The soundtrack accompanying Professor Von Drake’s washboard solo actually uses a pair of sandpaper blocks. Maybe the music director felt an actual washboard would sound too raucous.
“A Message to Garcia”, mentioned by Swifty in “Fizzicle Fizzle”, was a famous essay by Elbert Hubbard on the tribulations of getting a message through to a rebel leader in Cuba during the Spanish-American War. It’s also referred to in the title of the Speedy and Sylvester cartoon “A Message to Gracias”. My mother-in-law (whose maiden name, coincidentally, was Garcia) had a book called “The Note Book of Elbert Hubbard”, a lavish collection of his miscellaneous jottings printed in chapter-and-verse form like the Bible. The introduction calls Hubbard “the most positive human force of his time… a man of genius in business, in art, in literature, in philosophy,” and goes on to compare him to Moses, Socrates, Jesus, Mohammed, Buddha, Shakespeare, Jefferson, Lincoln, and Pythagoras, among others. I think he must have been the leader of some sort of cult.
The funniest part of “Fizzicle Fizzle” is that all through Swifty’s fitness craze, the cigarette never leaves his lips.
The portly scholar Phineas J. Whoopee was evidently quite an athlete, judging from the amount of sporting equipment disgorged from his closet during his periodic searches for the 3-Dimensional Blackboard. Among his effects are golf clubs, tennis or badminton racquets, balls of various kinds, a croquet set, a hockey stick, skis, Indian clubs, barbells, and fencing gear. There is also, disconcertingly, a human skull. Perhaps it’s just a prop from a production of Hamlet that Mr. Whoopee was in. On the other hand, it might have something to do with how the shape of Stanley Livingston’s head can be either ovate or rhomboid, depending on the episode.

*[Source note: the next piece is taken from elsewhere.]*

Machine-learning estimates, not calculations

kesterite Cu2ZnGeTe4(100) on top of defect chalcopyrite ZnAl2Te4(100) by ML-predicted r2SCAN+rVV10 -> work of separation W_sep 1.65 J m⁻²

Does anyone else detect a certain, um, symbolism in Mister Titan’s logo?
I’d read that Mr. Titan’s sidekick was named “Tipsy.” Tipso would be less problematic…
In 1958 the second storyline of the syndicated cartoon “Spunky and Tadpole” was called “A Message to Marcia.” I was an adult before I found out Tadpole was supposedly a teddy bear — I thought he was a weasel.
https://youtube.com/playlist?list=PLC893F6D84A5C9EB1
Oh, the irony of watching Swifty lecturing about health while a cigarette is dangling form his mouth!
Thank you for posting the Beany and Cecil cartoon. I had forgotten about that wonderful episode. It felt great to laugh out loud at a very creative cartoon!